18. On the material before the Court, it appears to me that, having regard to the matters set out in sub-sub-pars (A), (B) and (C) of sub-s.5(4)(b)(ii) of the Commonwealth Act, it is more appropriate that the proceeding be determined by the Supreme Court of Western Australia. So to conclude accords with the purpose of the legislation as expressed in the preamble to the Commonwealth and State Acts that a proceeding concerning matters which, apart from the legislative scheme embodied in those Acts for the cross-vesting of jurisdiction, would be entirely within the jurisdiction of the Supreme Court of a State is to be determined in that Court.

19. I, therefore, order that the proceeding be transferred to the Supreme Court of Western Australia. I further order that the costs of the motion be costs in the cause.

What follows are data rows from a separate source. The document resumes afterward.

Computed values

1. Mg3ZnO4 (space group Cm), Zn vacancy: r2SCAN with HSE06 band edges charge-state transition level (−1/−2) referenced to the VBM 2.74 eV, charge-state transition level (−1/−2) under the CBM 1.58 eV
2. Ge2HfO6 (space group C2/c, #15), Sb-on-Ge substitution (Sb_Ge): r2SCAN with HSE06 band edges charge-state transition level (+1/−1) referenced to the VBM 3.77 eV, charge-state transition level (+1/−1) under the CBM 2.19 eV
3. Na2HgO2 (space group I4/mmm), Li on Hg's site: r2SCAN with HSE06 band edges (remark: further charges may be stable) charge-state transition level (0/−1) referenced to the VBM 1.80 eV, charge-state transition level (0/−1) under the CBM 1.16 eV
4. BaCuP3Si2 (space group P21/m, #11), H interstitial (H_i): r2SCAN with HSE06 band edges (remark: further charges may be stable) charge-state transition level (+1/−1) referenced to the VBM 0.92 eV, charge-state transition level (+1/−1) under the CBM 0.22 eV
5. monoclinic hafnium dioxide, Lu-Ba pair (Lu_Hf–Ba_Hf): DFT-HSE06 (remark: the host may rearrange around Ba_Hf–Lu_Hf(-1)) charge-state transition level (−1/−3) referenced to the VBM 1.89 eV, charge-state transition level (−1/−3) under the CBM 3.80 eV
6. ordered Sr0.8Ca0.2O (space group I4/m, #87), O vacancy (V_O), site 2b at 0 0 0.5: DD-RSH-CAM (remark: further charges may be stable) charge-state transition level (+2/+1) referenced to the VBM 3.40 eV, charge-state transition level (+2/+1) under the CBM 3.12 eV, charge-state transition level (+1/0) referenced to the VBM 4.94 eV, charge-state transition level (+1/0) under the CBM 1.57 eV
7. Y2(CN2)3 (space group C2/m), interstitial N: DD-RSH-CAM (remark: further charges may be stable) charge-state transition level (+2/+1) referenced to the VBM 1.04 eV, charge-state transition level (+2/+1) under the CBM 3.49 eV, charge-state transition level (+1/0) referenced to the VBM 1.91 eV, charge-state transition level (+1/0) under the CBM 2.63 eV, charge-state transition level (0/−1) referenced to the VBM 2.84 eV, charge-state transition level (0/−1) under the CBM 1.70 eV
8. Ba5SnTe6 (space group C2/m, #12), Ba vacancy (V_Ba), site 2a at 0 0 0: r2SCAN+rVV10 with HSE06 band edges (remark: further charges may be stable) charge-state transition level (+2/−1) referenced to the VBM 0.51 eV, charge-state transition level (+2/−1) under the CBM 1.79 eV, charge-state transition level (−1/−2) referenced to the VBM 0.58 eV, charge-state transition level (−1/−2) under the CBM 1.72 eV
9. Ag2BaSe4Sn (space group I222, #23), antisite Ag on the Ba sublattice (Ag_Ba): DFT-HSE06 charge-state transition level (0/−1) referenced to the VBM 0.03 eV, charge-state transition level (0/−1) under the CBM 0.83 eV
10. alpha-quartz silicon(IV) oxide (space group P3221, #154), H-N pair (H_i–N_O): DFT-r2SCAN charge-state transition level (+1/0) referenced to the VBM 0.46 eV
11. ordered MoSe1.5S0.5 (space group P3m1, #156), N-on-Se substitution (N_Se), site 1b at 1/3 2/3 0.87: r2SCAN+rVV10 with HSE06 band edges charge-state transition level (0/−1) referenced to the VBM 0.22 eV, charge-state transition level (0/−1) under the CBM 0.99 eV
12. half-Heusler HfCoSb (space group F-43m), Ge on Sb's site: r2SCAN with HSE06 band edges charge-state transition level (0/−1) referenced to the VBM 0.03 eV, charge-state transition level (0/−1) under the CBM 1.45 eV
13. Dy2S4Zn (space group Pnma, #62), Zr-on-Dy substitution (Zr_Dy), site 4a at 0 0 0: r2SCAN with HSE06 band edges (remark: 4f levels left out) charge-state transition level (+1/0) referenced to the VBM 2.40 eV, charge-state transition level (+1/0) under the CBM 0.92 eV, charge-state transition level (0/−1) referenced to the VBM 3.13 eV, charge-state transition level (0/−1) under the CBM 0.19 eV
14. ordered GeSe0.5S0.5 (space group Pmc21, #26), H interstitial (H_i): r2SCAN+rVV10 with HSE06 band edges (remark: further charges may be stable) charge-state transition level (+1/−1) referenced to the VBM 0.77 eV, charge-state transition level (+1/−1) under the CBM 0.79 eV
15. ordered Mg0.5Hg0.5S (space group P3m1, #156), antisite S on the Hg sublattice (S_Hg): DFT-HSE06 charge-state transition level (+2/+1) referenced to the VBM 0.75 eV, charge-state transition level (+2/+1) under the CBM 0.97 eV, charge-state transition level (+1/0) referenced to the VBM 0.91 eV, charge-state transition level (+1/0) under the CBM 0.82 eV, charge-state transition level (0/−2) referenced to the VBM 1.49 eV, charge-state transition level (0/−2) under the CBM 0.24 eV
16. lanthanum oxytelluride (space group I4/mmm, #139), native O interstitial (O_i): r2SCAN with HSE06 band edges (remark: further charges may be stable) charge-state transition level (0/−2) referenced to the VBM 1.24 eV, charge-state transition level (0/−2) under the CBM 1.53 eV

20. Before parting with the matter, I should draw attention to the circumstance that the company failed to comply with the provisions of Order 10A, rule 5(1) of the Federal Court Rules. That rule relevantly provides:

"5.(1) If a party to a proceeding proposes
to invoke a jurisdiction arising under a
cross-vesting law ....
(a) the statement of claim .... accompanying
the application .... shall include a
statement of the provision on which the
party relies, of the claim in relation
to which the party relies on it and of
the grounds on which the party relies on
it; and
(b) the party shall seek directions as soon
as possible on whether the proceeding
should be transferred under the Act."
"Cross-vesting law" includes a law of a State relating to the cross-vesting of jurisdiction: "the Act" means the Jurisdiction of Courts (Cross-vesting) Act 1987 of the Commonwealth (see Order 10A, rule 1). It is important that the provisions of that rule be strictly adhered to by a party commencing in this Court a proceeding of the kind to which the rule relates.